Well, I don’t want to bore you with statistics, but surveys have been conducted to determine the percentage of gay or bisexual people in various countries – with the results turning up anywhere between 5% and 15%. (If you want a source, it’s Wikipedia.) And when you factor in the reasonable assumption that some of the participants of the survey would have been hesitant to declare their true orientation if it wasn’t hetero, this is only a lower bound.
Statistically, this is huge. To alienate such a significant percentage of people and let them languish, or turn them to sex work (which happens a lot in India, one of the features of my classmate’s story) would be utter folly.
Alan Turing, one of the pioneers of the computer science field and an undisputed genius, happened to be gay. He committed suicide at the age of 41 because he was found guilty of gross indecency after admitting to a homosexual relationship – it was a crime in Britain in those days. What have we missed out on, by treating him so shabbily?
Giving gay people a sense of security and acceptance is more than worth it – they’re just as intellectually developed as the straight ones. It is almost a statistical certainty that if, say, the world’s energy crisis is resolved by a large team of elite scientists, a few of them will be gay. (As opposed to the chances of one of them being a scorpion.)
In my opinion, this is the line of reasoning that a lawmaker should use. And this is something that simply cannot be argued with – while notions of morality can be debated until the cows come home.
Now, you might want to ask – does that mean we have no reason to care for people who are highly unlikely to contribute to our development, like the mentally challenged?
The short answer to that question is yes.

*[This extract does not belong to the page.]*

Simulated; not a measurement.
{"material": "amorphous Nb₀.₇Ti₀.₃O₂.₃₅ on InGaAs₂", "family": "amorphous insulators on silicon, germanium and other cubic channels", "design": {"channel": "InGaAs2", "host": "Nb", "guest": "Ti", "share": 0.3, "nitrogen": 0}, "what": "band alignment of amorphous Nb₀.₇Ti₀.₃O₂.₃₅ and InGaAs₂(001), as the mean of 10 stacks", "method": "A stack is periodic, with two abrupt interfaces on InGaAs₂(001), and has no native oxide, interlayer, hydrogen or fixed charge. Both of the channel's faces end in Ga and In. The insulator has just enough extra anions to take the electrons of the faces' cut bonds. The channel is an unstrained, ordered cell of eight atoms, and not a random alloy. The insulator was melted and quenched between the faces by the learned potential PET-MAD, with every mass set to 25 u, under restraints that keep the channel whole, its back bonds free of anions, the anions apart and the film unpolarised. Then r²SCAN relaxed it for up to about eight steps at one k-point, with the channel's inner planes held, and lined up the two sides by the potentials at their atoms. The insulator's edges are medians over 6 cells of the glass alone, which PET-MAD quenched and r²SCAN relaxed. They are from PBE0 with 1/ε∞ of exact exchange, in one snapshot of PET-MAD's zero-point and 300 K vibrations. The channel's edges are HSE06's at r²SCAN's lattice, with the valence edge raised as spin–orbit coupling raises r²SCAN's. The code is our DFT code, but for the channel's lattice and spin–orbit shift and the glass's ε∞, which are VASP's. The optical permittivity is from r²SCAN in VASP.", "check_against_measurements": {"summary": "This method failed its check, against internal photoemission from one group on 12 channels and photoemission from seven groups on silicon. Between channels, a change in the insulator's conduction edge over the channel's valence edge was 0.68 eV off (root mean square), where 0.5 was allowed and predicting no change gives 0.70. A change of insulator was 0.69 eV off for electrons, against 0.64, and 0.87 for holes, against 0.92. Without silica, both were about twice as far off as predicting no change. Against internal photoemission, the conduction edges of insulators other than silica lay 0.5 eV too low on silicon, on average, and 0.5 eV too high on germanium. Barriers for holes were 0.7 eV too high on average, and Al₂O₃'s and HfO₂'s on silicon 0.9 to 2.3 eV too high. Nine of the alloy channels weren't compared, SiGe among them. The channel's gap, which the barrier for electrons subtracts, is unchecked, as are the density, the permittivity and the bonds.", "properties": {}}, "caveats": ["The potential feels no long-range field, and it sets where the ions near the interface end up, and so the interface's dipole. Melting eight pairs again in r²SCAN moved their mean barriers by up to 0.7 eV, and the standard errors leave that out.", "A stack has a gap if r²SCAN gives it over 0.3 eV at its one k-point. The others are averaged in, and the mean is unsound if they are the majority.", "By our own rule, a cell is partly crystallised if its cations' strongest Bragg peak is over half a perfect crystal's. Glassy ones have 0.15 to 0.4 of it, and some lie between.", "The hybrid's gaps of these glasses can miss those of real films by about 2 eV either way. Silica's is 9.9 eV against a measured 8.9 (Afanas'ev and Stesmans, 2000)."], "percent_of_stacks_with_a_gap": 100.0, "channel_gap_ev": 0.52, "values": {"electron_barrier_ev": 1.396, "hole_barrier_ev": 3.396, "insulator_gap_ev": 5.312, "density_g_cm3": 3.106, "optical_permittivity": 3.547}, "standard_errors_of_sampling": {"electron_barrier_ev": 0.137, "hole_barrier_ev": 0.132, "insulator_gap_ev": 0.183, "density_g_cm3": 0.115, "optical_permittivity": 0.143}, "standard_deviation_between_stacks_ev": 0.293, "with_the_glass_edges_from": {"r2scan": {"electron_barrier_ev": 0.659, "hole_barrier_ev": 2.278}, "hse06": {"electron_barrier_ev": 1.014, "hole_barrier_ev": 2.971}, "dielectric_dependent_pbe0_at_rest": {"electron_barrier_ev": 1.422, "hole_barrier_ev": 3.57}}, "partly_crystallised_but_counted_with_the_rest": {"stacks": "0 of 10", "cells_of_the_glass": "0 of 6"}, "definitions": "The barrier for holes is the channel's valence edge less the insulator's, and that for electrons is the insulator's conduction edge less the channel's. By our own rule, the glass's valence edge passes over one filled level for every 20 anions, which in oxides usually puts it 0.2 to 0.7 eV under the highest, and with nitrogen can put it further. Its conduction edge passes over up to as many empty levels that are spread over fewer than ten atoms.", "run_times": ["r²SCAN and HSE06 on the channel's crystal in our DFT code (8 atoms): 279 s on 16 vCPUs (AMD EPYC).", "melt, quench and vibrations of the glass with PET-MAD, 6 runs (104 atoms): 1,770 to 3,631 s each on 4 vCPUs (AMD EPYC).", "r²SCAN relaxation of the glass in our DFT code, 6 runs (104 atoms): 393 to 1,127 s each on 16 vCPUs (AMD EPYC, Intel Xeon).", "levels of the glass in our DFT code, once with HSE06 and twice with dielectric-dependent PBE0, 6 runs (104 atoms): 400 to 1,163 s each on 16 vCPUs (AMD EPYC, Intel Xeon).", "melt and quench of the insulator on the channel with PET-MAD, 10 runs (234 atoms): 560 to 1,214 s each on 16 vCPUs (AMD EPYC, Intel Xeon).", "r²SCAN relaxation of the stack in our DFT code, 10 runs (234 atoms): 339 to 1,040 s each on 16 vCPUs (AMD EPYC, Intel Xeon)."]}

I’m sorry if it upsets you, but that would be a logical conclusion to draw.
But remember that I have only demonstrated how foolish it would be to exclude the LGBT community and deny them resources, because both parties would stand to lose in that case. We do not have to shed our capacity for compassion altogether – we can still take emotional decisions that have little grounding in self-interest.
When you think about it, the code of ethics and values that we live by is very arbitrary. It was mostly set up to help society function smoothly, with the key aim of society being common benefit. Considering such a code as fundamental and irrefutable leads to many contradictions – like how we don’t give the proverbial rodent’s hindquarters about killing animals for luxury products, but take human rights violations very seriously.
I’m going to end here, on this rather somber note. I’d like to believe I’ve left you with a lot of food for thought. Have a nice day!